** Task goal **
Would you set down every line of the data below exactly as it reads?

** Given information **
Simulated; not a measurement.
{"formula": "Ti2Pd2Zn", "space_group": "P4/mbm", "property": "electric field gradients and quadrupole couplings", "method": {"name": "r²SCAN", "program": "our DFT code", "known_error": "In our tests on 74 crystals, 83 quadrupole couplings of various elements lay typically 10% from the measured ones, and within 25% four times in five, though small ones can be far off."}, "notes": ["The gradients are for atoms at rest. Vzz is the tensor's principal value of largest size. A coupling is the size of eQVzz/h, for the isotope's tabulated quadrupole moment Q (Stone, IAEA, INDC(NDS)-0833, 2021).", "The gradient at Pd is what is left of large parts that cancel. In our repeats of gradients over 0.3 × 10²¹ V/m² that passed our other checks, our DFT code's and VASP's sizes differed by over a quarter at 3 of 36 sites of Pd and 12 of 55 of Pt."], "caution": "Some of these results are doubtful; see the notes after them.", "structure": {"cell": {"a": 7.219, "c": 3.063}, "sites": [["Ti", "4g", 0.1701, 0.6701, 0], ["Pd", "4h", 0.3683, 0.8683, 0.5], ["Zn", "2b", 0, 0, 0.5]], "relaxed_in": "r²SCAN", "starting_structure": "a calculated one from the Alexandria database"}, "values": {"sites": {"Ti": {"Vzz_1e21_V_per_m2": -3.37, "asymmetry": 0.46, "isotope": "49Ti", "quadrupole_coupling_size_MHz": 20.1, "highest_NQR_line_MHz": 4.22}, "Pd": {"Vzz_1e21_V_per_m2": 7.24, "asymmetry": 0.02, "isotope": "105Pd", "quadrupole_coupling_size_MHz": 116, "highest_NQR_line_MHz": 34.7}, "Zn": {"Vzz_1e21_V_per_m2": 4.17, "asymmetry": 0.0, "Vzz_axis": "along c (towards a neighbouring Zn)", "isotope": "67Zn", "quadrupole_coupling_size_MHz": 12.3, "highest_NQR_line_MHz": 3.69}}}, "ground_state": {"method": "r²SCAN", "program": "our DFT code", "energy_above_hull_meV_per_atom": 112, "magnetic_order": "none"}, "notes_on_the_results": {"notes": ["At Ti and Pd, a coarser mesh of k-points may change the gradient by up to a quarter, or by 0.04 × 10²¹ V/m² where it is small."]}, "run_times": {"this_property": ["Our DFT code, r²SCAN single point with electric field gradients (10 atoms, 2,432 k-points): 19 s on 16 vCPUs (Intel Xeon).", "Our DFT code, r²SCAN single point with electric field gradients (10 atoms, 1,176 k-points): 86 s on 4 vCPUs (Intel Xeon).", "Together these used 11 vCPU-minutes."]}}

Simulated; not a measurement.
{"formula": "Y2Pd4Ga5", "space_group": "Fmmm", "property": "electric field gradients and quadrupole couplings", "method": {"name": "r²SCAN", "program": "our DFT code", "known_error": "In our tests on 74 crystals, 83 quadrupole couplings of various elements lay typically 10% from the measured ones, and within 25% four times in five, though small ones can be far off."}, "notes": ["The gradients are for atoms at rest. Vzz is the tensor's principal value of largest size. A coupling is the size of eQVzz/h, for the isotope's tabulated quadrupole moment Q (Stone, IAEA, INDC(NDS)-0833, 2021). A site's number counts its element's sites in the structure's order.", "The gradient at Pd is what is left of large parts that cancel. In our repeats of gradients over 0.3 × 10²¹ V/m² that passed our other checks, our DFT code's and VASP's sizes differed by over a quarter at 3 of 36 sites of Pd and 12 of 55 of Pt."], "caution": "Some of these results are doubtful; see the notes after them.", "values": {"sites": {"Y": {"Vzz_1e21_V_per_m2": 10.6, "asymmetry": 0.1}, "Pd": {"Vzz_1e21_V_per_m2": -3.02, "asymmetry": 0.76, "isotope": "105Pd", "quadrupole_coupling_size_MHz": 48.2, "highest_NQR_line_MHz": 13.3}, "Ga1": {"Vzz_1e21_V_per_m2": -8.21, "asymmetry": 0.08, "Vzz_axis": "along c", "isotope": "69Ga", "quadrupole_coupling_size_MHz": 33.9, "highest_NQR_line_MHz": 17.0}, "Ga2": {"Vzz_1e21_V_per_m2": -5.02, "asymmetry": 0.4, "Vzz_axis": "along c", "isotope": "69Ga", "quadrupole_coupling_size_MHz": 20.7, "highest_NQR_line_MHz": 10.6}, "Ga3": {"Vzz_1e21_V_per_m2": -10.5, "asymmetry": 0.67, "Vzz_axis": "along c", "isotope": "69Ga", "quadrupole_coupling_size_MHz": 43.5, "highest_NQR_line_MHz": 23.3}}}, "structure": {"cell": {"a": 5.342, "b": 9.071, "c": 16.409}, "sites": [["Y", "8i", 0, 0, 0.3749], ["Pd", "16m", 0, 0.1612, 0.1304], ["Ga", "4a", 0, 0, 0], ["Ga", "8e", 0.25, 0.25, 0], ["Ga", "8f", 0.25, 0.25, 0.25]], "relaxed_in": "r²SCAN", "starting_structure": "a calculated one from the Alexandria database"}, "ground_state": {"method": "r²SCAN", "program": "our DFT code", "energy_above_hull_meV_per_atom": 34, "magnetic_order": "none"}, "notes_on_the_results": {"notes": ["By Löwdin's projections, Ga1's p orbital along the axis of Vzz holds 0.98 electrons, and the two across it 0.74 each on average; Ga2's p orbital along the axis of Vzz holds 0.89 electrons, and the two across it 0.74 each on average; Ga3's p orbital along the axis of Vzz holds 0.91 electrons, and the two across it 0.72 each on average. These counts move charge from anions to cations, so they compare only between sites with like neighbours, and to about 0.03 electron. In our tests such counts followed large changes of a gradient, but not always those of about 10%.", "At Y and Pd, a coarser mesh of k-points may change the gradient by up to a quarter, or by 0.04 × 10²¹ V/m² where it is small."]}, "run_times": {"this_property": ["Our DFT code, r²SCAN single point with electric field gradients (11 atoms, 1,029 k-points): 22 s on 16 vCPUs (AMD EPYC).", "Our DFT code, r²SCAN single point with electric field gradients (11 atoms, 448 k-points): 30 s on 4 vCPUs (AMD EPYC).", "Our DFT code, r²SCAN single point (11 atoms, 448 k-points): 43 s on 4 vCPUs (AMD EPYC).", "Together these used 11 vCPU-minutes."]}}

** Result for this task **
Simulated; not a measurement.
{"formula": "Ti2Pd2Zn", "space_group": "P4/mbm", "property": "electric field gradients and quadrupole couplings", "method": {"name": "r²SCAN", "program": "our DFT code", "known_error": "In our tests on 74 crystals, 83 quadrupole couplings of various elements lay typically 10% from the measured ones, and within 25% four times in five, though small ones can be far off."}, "notes": ["The gradients are for atoms at rest. Vzz is the tensor's principal value of largest size. A coupling is the size of eQVzz/h, for the isotope's tabulated quadrupole moment Q (Stone, IAEA, INDC(NDS)-0833, 2021).", "The gradient at Pd is what is left of large parts that cancel. In our repeats of gradients over 0.3 × 10²¹ V/m² that passed our other checks, our DFT code's and VASP's sizes differed by over a quarter at 3 of 36 sites of Pd and 12 of 55 of Pt."], "caution": "Some of these results are doubtful; see the notes after them.", "structure": {"cell": {"a": 7.219, "c": 3.063}, "sites": [["Ti", "4g", 0.1701, 0.6701, 0], ["Pd", "4h", 0.3683, 0.8683, 0.5], ["Zn", "2b", 0, 0, 0.5]], "relaxed_in": "r²SCAN", "starting_structure": "a calculated one from the Alexandria database"}, "values": {"sites": {"Ti": {"Vzz_1e21_V_per_m2": -3.37, "asymmetry": 0.46, "isotope": "49Ti", "quadrupole_coupling_size_MHz": 20.1, "highest_NQR_line_MHz": 4.22}, "Pd": {"Vzz_1e21_V_per_m2": 7.24, "asymmetry": 0.02, "isotope": "105Pd", "quadrupole_coupling_size_MHz": 116, "highest_NQR_line_MHz": 34.7}, "Zn": {"Vzz_1e21_V_per_m2": 4.17, "asymmetry": 0.0, "Vzz_axis": "along c (towards a neighbouring Zn)", "isotope": "67Zn", "quadrupole_coupling_size_MHz": 12.3, "highest_NQR_line_MHz": 3.69}}}, "ground_state": {"method": "r²SCAN", "program": "our DFT code", "energy_above_hull_meV_per_atom": 112, "magnetic_order": "none"}, "notes_on_the_results": {"notes": ["At Ti and Pd, a coarser mesh of k-points may change the gradient by up to a quarter, or by 0.04 × 10²¹ V/m² where it is small."]}, "run_times": {"this_property": ["Our DFT code, r²SCAN single point with electric field gradients (10 atoms, 2,432 k-points): 19 s on 16 vCPUs (Intel Xeon).", "Our DFT code, r²SCAN single point with electric field gradients (10 atoms, 1,176 k-points): 86 s on 4 vCPUs (Intel Xeon).", "Together these used 11 vCPU-minutes."]}}

Simulated; not a measurement.
{"formula": "Y2Pd4Ga5", "space_group": "Fmmm", "property": "electric field gradients and quadrupole couplings", "method": {"name": "r²SCAN", "program": "our DFT code", "known_error": "In our tests on 74 crystals, 83 quadrupole couplings of various elements lay typically 10% from the measured ones, and within 25% four times in five, though small ones can be far off."}, "notes": ["The gradients are for atoms at rest. Vzz is the tensor's principal value of largest size. A coupling is the size of eQVzz/h, for the isotope's tabulated quadrupole moment Q (Stone, IAEA, INDC(NDS)-0833, 2021). A site's number counts its element's sites in the structure's order.", "The gradient at Pd is what is left of large parts that cancel. In our repeats of gradients over 0.3 × 10²¹ V/m² that passed our other checks, our DFT code's and VASP's sizes differed by over a quarter at 3 of 36 sites of Pd and 12 of 55 of Pt."], "caution": "Some of these results are doubtful; see the notes after them.", "values": {"sites": {"Y": {"Vzz_1e21_V_per_m2": 10.6, "asymmetry": 0.1}, "Pd": {"Vzz_1e21_V_per_m2": -3.02, "asymmetry": 0.76, "isotope": "105Pd", "quadrupole_coupling_size_MHz": 48.2, "highest_NQR_line_MHz": 13.3}, "Ga1": {"Vzz_1e21_V_per_m2": -8.21, "asymmetry": 0.08, "Vzz_axis": "along c", "isotope": "69Ga", "quadrupole_coupling_size_MHz": 33.9, "highest_NQR_line_MHz": 17.0}, "Ga2": {"Vzz_1e21_V_per_m2": -5.02, "asymmetry": 0.4, "Vzz_axis": "along c", "isotope": "69Ga", "quadrupole_coupling_size_MHz": 20.7, "highest_NQR_line_MHz": 10.6}, "Ga3": {"Vzz_1e21_V_per_m2": -10.5, "asymmetry": 0.67, "Vzz_axis": "along c", "isotope": "69Ga", "quadrupole_coupling_size_MHz": 43.5, "highest_NQR_line_MHz": 23.3}}}, "structure": {"cell": {"a": 5.342, "b": 9.071, "c": 16.409}, "sites": [["Y", "8i", 0, 0, 0.3749], ["Pd", "16m", 0, 0.1612, 0.1304], ["Ga", "4a", 0, 0, 0], ["Ga", "8e", 0.25, 0.25, 0], ["Ga", "8f", 0.25, 0.25, 0.25]], "relaxed_in": "r²SCAN", "starting_structure": "a calculated one from the Alexandria database"}, "ground_state": {"method": "r²SCAN", "program": "our DFT code", "energy_above_hull_meV_per_atom": 34, "magnetic_order": "none"}, "notes_on_the_results": {"notes": ["By Löwdin's projections, Ga1's p orbital along the axis of Vzz holds 0.98 electrons, and the two across it 0.74 each on average; Ga2's p orbital along the axis of Vzz holds 0.89 electrons, and the two across it 0.74 each on average; Ga3's p orbital along the axis of Vzz holds 0.91 electrons, and the two across it 0.72 each on average. These counts move charge from anions to cations, so they compare only between sites with like neighbours, and to about 0.03 electron. In our tests such counts followed large changes of a gradient, but not always those of about 10%.", "At Y and Pd, a coarser mesh of k-points may change the gradient by up to a quarter, or by 0.04 × 10²¹ V/m² where it is small."]}, "run_times": {"this_property": ["Our DFT code, r²SCAN single point with electric field gradients (11 atoms, 1,029 k-points): 22 s on 16 vCPUs (AMD EPYC).", "Our DFT code, r²SCAN single point with electric field gradients (11 atoms, 448 k-points): 30 s on 4 vCPUs (AMD EPYC).", "Our DFT code, r²SCAN single point (11 atoms, 448 k-points): 43 s on 4 vCPUs (AMD EPYC).", "Together these used 11 vCPU-minutes."]}}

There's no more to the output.